Texas Attorney General Ken Paxton filed a lawsuit against communications app Discord, alleging that the platform allows child predators to exploit children while falsely claiming child safety to parents.
“Discord presents itself to the world as a platform built on community, connection, and safety. It is not,” the lawsuit, filed on May 22 in the District Court of Collin County, Texas, said.
“Behind the safety pages and transparency pages, Discord built and maintains one of the internet’s most efficient hunting grounds for manipulation, grooming, and predatory behavior towards children. Discord did so knowingly, deliberately, and profitably.”

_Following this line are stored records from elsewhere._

compound & space group & system & theory & remark & result & experimental value \\
\hline
ferruccite (NaBF4) & Cmcm & +1% biaxial strain in the (001) plane & DFT-PBE & - & lowest optical phonon at the zone centre (negative if imaginary) 39.29 cm⁻¹; mean electronic relative permittivity 1.737; long-wavelength refractive index (mean over directions) 1.318 & unstrained NaBF4 (orthorhombic, Cmcm): refractive index = 1.3068 (at 589 nm, greatest principal value) \\
PdCd$_{3}$ & Pm$\bar{3}$m & under uniaxial strain of -1.5% in the [001] direction & vdW-DF2 & - & lowest optical phonon at the zone centre (negative if imaginary) 57.00 cm⁻¹ & - \\
ScInAlN3 & P3m1 & - & PET-OMat-S (machine-learned potential) & - & lowest optical phonon at the zone centre (negative if imaginary) 124.5 cm⁻¹ & - \\
zinc-blende cadmium(II) telluride & F$\bar{4}$3m & -1% isotropic strain within the (111) plane & CHGNet 0.3.0+D3(BJ) (machine-learned potential) & - & lowest optical phonon at the zone centre (negative if imaginary) 114.0 cm⁻¹ & - \\
ZrCoN$_{2}$ & R$\bar{3}$m & - & SevenNet-0 (machine-learned potential) & not the ground state; doubtful: it relaxed to a cell whose proportions differ from the given one's by over 8% & lowest optical phonon at the zone centre (negative if imaginary) -154.2 cm⁻¹ & - \\
Pt$_{3}$Cu & Pmmm & at a pressure of 7.5 GPa & MEAM (force field) & - & lowest optical phonon at the zone centre (negative if imaginary) 93.35 cm⁻¹ & - \\
RhCuAl$_{2}$ & P4/mmm & +1% isotropic strain within the (001) plane & PET-OMAD-S (machine-learned potential) & - & lowest optical phonon at the zone centre (negative if imaginary) 133.0 cm⁻¹ & - \\
InGa$_{2}$As$_{3}$ & Imm2 & - & DFT-PBE & - & lowest optical phonon at the zone centre (negative if imaginary) 58.80 cm⁻¹ & - \\
PbSnO$_{2}$S & P4/mmm & - & SevenNet-0 (machine-learned potential) & - & lowest optical phonon at the zone centre (negative if imaginary) -136.5 cm⁻¹ & - \\
Al3PAs2 & P3m1 & - & GFN1-xTB (tight binding) & - & lowest optical phonon at the zone centre (negative if imaginary) 45.73 cm⁻¹ & - \\
bismuth oxyselenide & I4/mmm & +3.6% isotropic strain within the (110) plane & PET-OMAD-S (machine-learned potential) & - & lowest optical phonon at the zone centre (negative if imaginary) -38.77 cm⁻¹ & - \\
ordered Cd$_{0.5}$Hg$_{0.5}$I$_{2}$ & P$\bar{4}$m2 & -2.25% isotropic strain within the (001) plane & PBE+D3(BJ) & - & lowest optical phonon at the zone centre (negative if imaginary) 14.37 cm⁻¹ & - \\
BAlSb2 & P3m1 & - & PET-OMAD-S (machine-learned potential) & - & lowest optical phonon at the zone centre (negative if imaginary) 41.14 cm⁻¹ & - \\
InMnBr$_{3}$ & R3m & - & DFT-PBEsol & not the ground state & lowest optical phonon at the zone centre (negative if imaginary) 20.49 cm⁻¹ & - \\
AgO$_{4}$I & I$\bar{4}$2m & under biaxial strain of +2% in the (001) plane, other dimensions fixed & PBE+D3(BJ) & - & lowest optical phonon at the zone centre (negative if imaginary) 69.48 cm⁻¹ & - \\
B1 scandium(III) nitride & - & +2% isotropic strain within the (111) plane & DFT-PBE & - & lowest optical phonon at the zone centre (negative if imaginary) 243.2 cm⁻¹ & - \\
ordered In$_{0.8}$Al$_{0.2}$Sb & Imm2 & - & DFT-PBEsol & - & lowest optical phonon at the zone centre (negative if imaginary) 34.75 cm⁻¹ & - \\
tetragonal tungsten silicide & - & - & DFT (LDA) & - & lowest optical phonon at the zone centre (negative if imaginary) 263.0 cm⁻¹ & - \\
ordered PbS$_{0.75}$Se$_{0.25}$ & Cmmm & +1.5% isotropic strain within the (001) plane & PET-OMat-S (machine-learned potential) & - & lowest optical phonon at the zone centre (negative if imaginary) -49.19 cm⁻¹ & - \\
ordered Ga$_{0.5}$Al$_{0.5}$As & P$\bar{4}$m2 & at the lattice parameters of GaAlP$_{2}$ & DFT-PBE & - & lowest optical phonon at the zone centre (negative if imaginary) 61.93 cm⁻¹; mean electronic relative permittivity 10.43 & - \\
Hf4AuCuAl6 & C2/m & - & MACE-MPA-0 (machine-learned potential) & - & lowest optical phonon at the zone centre (negative if imaginary) 65.92 cm⁻¹ & - \\
α-elemental magnesium & - & under uniaxial strain of +2.25% in the [11$\bar{2}$0] direction & DFT-PBEsol & - & lowest optical phonon at the zone centre (negative if imaginary) 122.5 cm⁻¹ & - \\
ordered Na$_{2}$S$_{0.5}$Se$_{0.5}$ & P4/mmm & -2% isotropic strain within the (001) plane & DFT-PBEsol & - & lowest optical phonon at the zone centre (negative if imaginary) 112.9 cm⁻¹ & - \\
L10 AuCu & - & -0.5% isotropic strain within the (001) plane & DFT-PBEsol & - & lowest optical phonon at the zone centre (negative if imaginary) 141.1 cm⁻¹ & - \\
ordered Sn$_{0.25}$Ge$_{0.75}$Te & C2/m & - & PET-OMAD-S (machine-learned potential) & - & lowest optical phonon at the zone centre (negative if imaginary) -48.32 cm⁻¹ & - \\
Ga$_{7}$BP$_{8}$ & Pm & - & DFT-r2SCAN & - & lowest optical phonon at the zone centre (negative if imaginary) 85.88 cm⁻¹ & - \\
RuPt & R-3m & +0.5% biaxial strain in the (0001) plane & DFT-PBEsol & - & lowest optical phonon at the zone centre (negative if imaginary) 122.3 cm⁻¹ & - \\
Sn$_{5}$Ge$_{4}$C & R3m & - & GFN1-xTB (tight binding) & - & lowest optical phonon at the zone centre (negative if imaginary) 20.62 cm⁻¹ & - \\
Mg$_{2}$ZnCl$_{6}$ & C2/m & +1% isotropic strain within the (001) plane & PBE+D3(BJ) & - & lowest optical phonon at the zone centre (negative if imaginary) 84.20 cm⁻¹; mean electronic relative permittivity 3.083; long-wavelength refractive index (mean over directions) 1.756 & - \\
cadmium germanium diphosphide & P$\bar{4}$m2 & at a pressure of 2 GPa & DFT-PBE & - & lowest optical phonon at the zone centre (negative if imaginary) 62.92 cm⁻¹ & - \\
ordered Cd$_{0.5}$Zn$_{0.5}$Se & P3m1 & - & optB88-vdW & - & lowest optical phonon at the zone centre (negative if imaginary) 37.27 cm⁻¹ & - \\
BN & P63/mmc & +1% biaxial strain in the (0001) plane & r2SCAN+rVV10 & - & lowest optical phonon at the zone centre (negative if imaginary) 30.67 cm⁻¹ & - \\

The design choices implemented on the communications platform make it easy for bad actors to locate vulnerable users, build trust quickly, and operate away from public view, the complaint said.
According to a Discord webpage, safety is at the “core of everything” the company does.
In another post, the company claims safety considerations are “fully integrated into our design process.” Discord also says that it has a “zero-tolerance policy” against individuals who engage in sexual grooming or exploitation of minors.
Such promises made to consumers, parents, and regulators were false, the lawsuit alleges.
Discord makes safety an “opt-in rather than default,” the complaint states.
“It chose to leave private servers invisible. It chose to staff its most critical safety function with unpaid volunteers. It chose to expire violations after 90 days. It chose to bury the block button. Discord chose profits and growth over the safety of children,” it states.
A 45-year-old can create a Discord account as a 13-year-old, and the platform has no reliable mechanism to detect or prevent such actions, according to the lawsuit.
While Discord allows channels to be age-restricted if a moderator wishes, this protection depends entirely on the self-reported birthdate entered when a user creates an account. The platform basically created an age-verification system “that a child can defeat in seconds,” the complaint said.
The lawsuit highlights multiple cases of minors being harmed by predators on Discord, including a 13-year-old boy who committed suicide in 2022 after being targeted by the 764 extremist network on the platform.